What to do:
Look at each line of the listing. Copy those that hold the string "Compound".

Stored data:
· · · · · · ·

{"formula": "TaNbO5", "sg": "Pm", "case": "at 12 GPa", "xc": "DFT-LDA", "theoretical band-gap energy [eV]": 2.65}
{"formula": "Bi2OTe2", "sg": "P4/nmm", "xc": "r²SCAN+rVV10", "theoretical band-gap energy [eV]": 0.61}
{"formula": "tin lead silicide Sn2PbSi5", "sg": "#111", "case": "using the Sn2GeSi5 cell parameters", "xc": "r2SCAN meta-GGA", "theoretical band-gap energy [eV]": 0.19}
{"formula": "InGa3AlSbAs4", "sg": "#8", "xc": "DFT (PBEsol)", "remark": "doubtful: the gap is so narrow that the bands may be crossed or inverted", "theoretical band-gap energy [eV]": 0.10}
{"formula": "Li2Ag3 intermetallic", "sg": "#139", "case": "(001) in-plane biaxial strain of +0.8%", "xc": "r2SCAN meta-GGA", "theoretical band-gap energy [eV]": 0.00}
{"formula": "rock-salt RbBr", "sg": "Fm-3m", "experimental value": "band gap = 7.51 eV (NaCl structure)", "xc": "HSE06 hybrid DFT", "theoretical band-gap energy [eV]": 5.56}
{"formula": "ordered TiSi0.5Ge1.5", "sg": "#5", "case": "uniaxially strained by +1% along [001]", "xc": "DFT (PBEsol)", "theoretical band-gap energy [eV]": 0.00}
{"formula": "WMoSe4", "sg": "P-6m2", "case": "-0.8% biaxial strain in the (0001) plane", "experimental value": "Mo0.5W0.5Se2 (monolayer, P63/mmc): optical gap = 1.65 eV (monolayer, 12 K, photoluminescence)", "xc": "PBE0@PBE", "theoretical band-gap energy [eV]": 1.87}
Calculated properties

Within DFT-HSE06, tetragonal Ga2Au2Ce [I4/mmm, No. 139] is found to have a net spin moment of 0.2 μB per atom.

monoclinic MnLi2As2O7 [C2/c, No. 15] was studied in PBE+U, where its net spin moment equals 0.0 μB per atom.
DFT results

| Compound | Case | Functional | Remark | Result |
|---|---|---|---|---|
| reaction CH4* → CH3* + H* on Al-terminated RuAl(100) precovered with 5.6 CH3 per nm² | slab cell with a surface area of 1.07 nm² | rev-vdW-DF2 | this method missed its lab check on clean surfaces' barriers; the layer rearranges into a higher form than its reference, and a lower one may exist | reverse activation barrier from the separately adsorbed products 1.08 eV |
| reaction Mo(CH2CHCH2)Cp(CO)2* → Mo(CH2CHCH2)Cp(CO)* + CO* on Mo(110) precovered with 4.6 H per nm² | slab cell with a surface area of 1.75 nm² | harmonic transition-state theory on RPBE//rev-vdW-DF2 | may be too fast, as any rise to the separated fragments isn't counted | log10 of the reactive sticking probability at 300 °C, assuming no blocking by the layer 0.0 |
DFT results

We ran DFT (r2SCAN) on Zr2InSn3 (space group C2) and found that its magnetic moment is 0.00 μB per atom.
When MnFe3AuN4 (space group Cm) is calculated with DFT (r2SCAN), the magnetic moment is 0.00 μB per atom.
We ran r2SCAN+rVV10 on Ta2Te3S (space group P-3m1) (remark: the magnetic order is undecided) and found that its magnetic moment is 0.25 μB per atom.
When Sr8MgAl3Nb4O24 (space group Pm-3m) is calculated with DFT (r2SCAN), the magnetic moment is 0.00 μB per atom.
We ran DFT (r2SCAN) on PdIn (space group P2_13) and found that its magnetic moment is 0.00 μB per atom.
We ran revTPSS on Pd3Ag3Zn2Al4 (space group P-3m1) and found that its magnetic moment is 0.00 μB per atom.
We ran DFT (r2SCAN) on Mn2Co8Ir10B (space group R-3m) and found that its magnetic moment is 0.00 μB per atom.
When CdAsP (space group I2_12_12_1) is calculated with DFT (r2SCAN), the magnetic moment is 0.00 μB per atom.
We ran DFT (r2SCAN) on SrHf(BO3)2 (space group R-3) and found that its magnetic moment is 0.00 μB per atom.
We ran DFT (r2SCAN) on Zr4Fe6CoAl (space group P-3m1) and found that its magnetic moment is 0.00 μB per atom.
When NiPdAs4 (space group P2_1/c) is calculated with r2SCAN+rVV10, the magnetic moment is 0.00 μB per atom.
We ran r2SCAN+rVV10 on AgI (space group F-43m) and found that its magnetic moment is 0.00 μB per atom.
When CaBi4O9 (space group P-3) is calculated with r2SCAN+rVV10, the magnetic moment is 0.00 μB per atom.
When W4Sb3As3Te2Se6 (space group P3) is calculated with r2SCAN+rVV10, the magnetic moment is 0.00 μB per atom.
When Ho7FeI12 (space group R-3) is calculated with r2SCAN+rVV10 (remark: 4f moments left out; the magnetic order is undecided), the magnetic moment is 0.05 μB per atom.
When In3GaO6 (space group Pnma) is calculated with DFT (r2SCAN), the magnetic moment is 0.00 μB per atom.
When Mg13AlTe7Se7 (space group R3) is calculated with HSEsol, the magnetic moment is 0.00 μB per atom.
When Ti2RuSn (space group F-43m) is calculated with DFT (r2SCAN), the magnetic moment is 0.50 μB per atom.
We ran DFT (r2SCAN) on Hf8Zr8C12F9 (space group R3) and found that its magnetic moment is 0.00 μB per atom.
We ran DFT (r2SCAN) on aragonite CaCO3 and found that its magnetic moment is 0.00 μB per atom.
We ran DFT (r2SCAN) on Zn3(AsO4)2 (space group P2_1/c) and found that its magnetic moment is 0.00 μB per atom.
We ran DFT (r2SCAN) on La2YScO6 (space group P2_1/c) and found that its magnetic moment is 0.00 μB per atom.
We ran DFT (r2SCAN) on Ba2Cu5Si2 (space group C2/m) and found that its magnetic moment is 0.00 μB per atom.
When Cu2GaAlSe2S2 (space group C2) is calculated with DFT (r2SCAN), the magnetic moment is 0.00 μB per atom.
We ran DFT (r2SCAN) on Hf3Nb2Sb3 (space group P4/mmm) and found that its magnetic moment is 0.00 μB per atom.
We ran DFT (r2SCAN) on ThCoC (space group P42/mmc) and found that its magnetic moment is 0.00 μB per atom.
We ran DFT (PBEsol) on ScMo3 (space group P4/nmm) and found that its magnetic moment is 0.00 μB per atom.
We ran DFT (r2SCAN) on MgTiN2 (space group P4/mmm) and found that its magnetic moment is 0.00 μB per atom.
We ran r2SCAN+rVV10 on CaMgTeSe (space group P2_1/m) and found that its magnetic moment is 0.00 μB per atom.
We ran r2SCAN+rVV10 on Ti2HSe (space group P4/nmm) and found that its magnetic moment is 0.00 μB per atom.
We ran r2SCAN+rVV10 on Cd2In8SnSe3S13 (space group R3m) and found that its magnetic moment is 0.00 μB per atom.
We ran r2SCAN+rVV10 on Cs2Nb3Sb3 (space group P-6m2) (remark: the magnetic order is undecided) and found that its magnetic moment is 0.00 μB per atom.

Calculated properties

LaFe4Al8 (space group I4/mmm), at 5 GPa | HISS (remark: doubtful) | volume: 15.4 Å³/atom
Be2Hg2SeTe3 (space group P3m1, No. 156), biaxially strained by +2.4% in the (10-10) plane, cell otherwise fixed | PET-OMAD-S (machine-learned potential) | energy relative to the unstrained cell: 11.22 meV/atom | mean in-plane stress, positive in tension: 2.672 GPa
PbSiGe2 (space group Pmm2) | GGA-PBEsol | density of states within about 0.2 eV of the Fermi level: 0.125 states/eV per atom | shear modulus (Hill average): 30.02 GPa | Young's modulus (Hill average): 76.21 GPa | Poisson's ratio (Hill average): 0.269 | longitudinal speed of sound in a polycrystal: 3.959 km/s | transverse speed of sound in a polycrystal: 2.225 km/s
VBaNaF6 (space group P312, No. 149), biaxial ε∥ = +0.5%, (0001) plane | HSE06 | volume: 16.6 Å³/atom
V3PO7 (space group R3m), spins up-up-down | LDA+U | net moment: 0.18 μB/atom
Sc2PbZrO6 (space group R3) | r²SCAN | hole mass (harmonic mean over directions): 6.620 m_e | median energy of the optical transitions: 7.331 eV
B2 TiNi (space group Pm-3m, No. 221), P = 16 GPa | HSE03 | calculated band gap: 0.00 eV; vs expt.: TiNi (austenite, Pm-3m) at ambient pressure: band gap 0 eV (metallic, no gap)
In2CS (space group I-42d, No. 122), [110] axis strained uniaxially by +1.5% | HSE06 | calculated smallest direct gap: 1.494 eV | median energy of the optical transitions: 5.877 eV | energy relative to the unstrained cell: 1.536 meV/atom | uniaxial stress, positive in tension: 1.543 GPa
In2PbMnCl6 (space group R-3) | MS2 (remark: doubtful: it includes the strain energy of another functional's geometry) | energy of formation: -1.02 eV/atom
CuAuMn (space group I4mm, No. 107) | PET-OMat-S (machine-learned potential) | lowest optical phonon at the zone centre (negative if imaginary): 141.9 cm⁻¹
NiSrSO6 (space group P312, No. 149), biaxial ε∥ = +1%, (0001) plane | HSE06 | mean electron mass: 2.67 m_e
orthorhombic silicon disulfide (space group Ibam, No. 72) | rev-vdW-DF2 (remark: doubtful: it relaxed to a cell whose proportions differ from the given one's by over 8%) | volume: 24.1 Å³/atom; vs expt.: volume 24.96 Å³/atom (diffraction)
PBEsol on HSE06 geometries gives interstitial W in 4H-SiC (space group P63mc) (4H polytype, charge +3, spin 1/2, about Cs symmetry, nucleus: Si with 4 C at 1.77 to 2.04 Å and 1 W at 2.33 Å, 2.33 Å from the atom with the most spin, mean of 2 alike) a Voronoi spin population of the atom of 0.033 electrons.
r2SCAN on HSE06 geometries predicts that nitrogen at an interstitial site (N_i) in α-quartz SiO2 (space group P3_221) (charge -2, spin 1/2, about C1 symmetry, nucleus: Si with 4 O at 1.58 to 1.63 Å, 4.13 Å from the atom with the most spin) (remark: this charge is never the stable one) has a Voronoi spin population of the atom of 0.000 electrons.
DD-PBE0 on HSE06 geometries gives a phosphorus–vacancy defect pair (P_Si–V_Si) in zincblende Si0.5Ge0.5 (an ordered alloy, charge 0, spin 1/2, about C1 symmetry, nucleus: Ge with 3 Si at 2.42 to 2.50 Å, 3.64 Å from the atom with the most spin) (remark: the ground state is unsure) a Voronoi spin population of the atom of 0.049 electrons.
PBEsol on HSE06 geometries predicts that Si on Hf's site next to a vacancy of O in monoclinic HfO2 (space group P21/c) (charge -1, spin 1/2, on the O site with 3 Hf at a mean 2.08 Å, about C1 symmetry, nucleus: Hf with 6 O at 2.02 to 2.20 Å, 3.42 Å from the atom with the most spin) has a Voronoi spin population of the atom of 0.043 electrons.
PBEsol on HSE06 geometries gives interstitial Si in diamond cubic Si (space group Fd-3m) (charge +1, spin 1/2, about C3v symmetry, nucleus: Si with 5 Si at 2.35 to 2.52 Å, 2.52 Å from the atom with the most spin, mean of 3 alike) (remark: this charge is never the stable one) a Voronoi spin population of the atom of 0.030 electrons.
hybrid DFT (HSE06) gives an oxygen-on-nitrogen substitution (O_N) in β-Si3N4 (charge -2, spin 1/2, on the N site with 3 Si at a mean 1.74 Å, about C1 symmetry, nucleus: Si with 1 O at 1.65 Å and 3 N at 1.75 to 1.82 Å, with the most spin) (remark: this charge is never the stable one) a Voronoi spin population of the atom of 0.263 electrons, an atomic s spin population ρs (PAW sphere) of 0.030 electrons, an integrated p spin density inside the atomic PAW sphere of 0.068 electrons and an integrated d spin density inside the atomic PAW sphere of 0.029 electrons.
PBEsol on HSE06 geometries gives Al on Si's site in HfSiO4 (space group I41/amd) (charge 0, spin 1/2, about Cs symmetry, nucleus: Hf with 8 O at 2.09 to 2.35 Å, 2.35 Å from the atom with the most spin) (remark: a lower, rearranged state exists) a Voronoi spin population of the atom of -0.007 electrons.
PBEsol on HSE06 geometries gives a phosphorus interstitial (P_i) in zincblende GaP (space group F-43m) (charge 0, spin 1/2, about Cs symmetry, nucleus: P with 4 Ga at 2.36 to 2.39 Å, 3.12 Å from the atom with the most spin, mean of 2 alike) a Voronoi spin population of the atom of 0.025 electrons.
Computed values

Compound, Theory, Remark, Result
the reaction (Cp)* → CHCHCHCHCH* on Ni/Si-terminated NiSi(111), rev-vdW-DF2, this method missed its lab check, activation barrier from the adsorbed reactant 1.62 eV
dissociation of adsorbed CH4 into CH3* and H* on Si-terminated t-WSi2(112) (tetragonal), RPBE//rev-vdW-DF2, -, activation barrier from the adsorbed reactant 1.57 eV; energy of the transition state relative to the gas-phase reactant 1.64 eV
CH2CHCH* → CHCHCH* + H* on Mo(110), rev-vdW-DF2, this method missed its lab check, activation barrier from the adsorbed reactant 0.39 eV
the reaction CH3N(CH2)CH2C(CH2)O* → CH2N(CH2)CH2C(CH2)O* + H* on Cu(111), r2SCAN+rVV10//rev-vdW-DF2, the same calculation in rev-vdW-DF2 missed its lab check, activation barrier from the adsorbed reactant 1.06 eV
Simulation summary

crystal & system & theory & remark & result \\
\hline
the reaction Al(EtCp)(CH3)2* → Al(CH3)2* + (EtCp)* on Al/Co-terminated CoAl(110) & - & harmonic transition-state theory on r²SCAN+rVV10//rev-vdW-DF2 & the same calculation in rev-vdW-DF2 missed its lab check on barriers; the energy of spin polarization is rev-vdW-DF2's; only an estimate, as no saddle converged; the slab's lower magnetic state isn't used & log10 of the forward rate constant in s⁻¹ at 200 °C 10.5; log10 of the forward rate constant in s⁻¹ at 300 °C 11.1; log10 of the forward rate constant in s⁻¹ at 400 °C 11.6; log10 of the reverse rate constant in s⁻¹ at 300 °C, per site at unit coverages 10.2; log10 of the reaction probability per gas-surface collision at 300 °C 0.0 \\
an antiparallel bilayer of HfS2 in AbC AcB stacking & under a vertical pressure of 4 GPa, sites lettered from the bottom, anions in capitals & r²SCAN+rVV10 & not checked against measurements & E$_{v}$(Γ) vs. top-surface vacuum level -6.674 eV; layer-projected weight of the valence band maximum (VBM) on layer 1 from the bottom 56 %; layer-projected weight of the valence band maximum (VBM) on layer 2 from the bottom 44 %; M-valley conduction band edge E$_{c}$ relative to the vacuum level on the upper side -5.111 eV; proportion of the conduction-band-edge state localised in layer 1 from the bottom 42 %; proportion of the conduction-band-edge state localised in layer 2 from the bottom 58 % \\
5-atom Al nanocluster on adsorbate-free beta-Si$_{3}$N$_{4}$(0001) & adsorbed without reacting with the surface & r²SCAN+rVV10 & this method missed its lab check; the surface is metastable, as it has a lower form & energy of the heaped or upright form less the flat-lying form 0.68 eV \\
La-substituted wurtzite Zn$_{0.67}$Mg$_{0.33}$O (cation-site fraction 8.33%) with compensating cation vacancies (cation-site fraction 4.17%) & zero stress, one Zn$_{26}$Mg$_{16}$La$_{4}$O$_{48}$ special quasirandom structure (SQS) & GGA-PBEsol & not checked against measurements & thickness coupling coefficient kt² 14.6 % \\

· · · · · · ·

Answer section:
| Compound | Case | Functional | Remark | Result |
Compound, Theory, Remark, Result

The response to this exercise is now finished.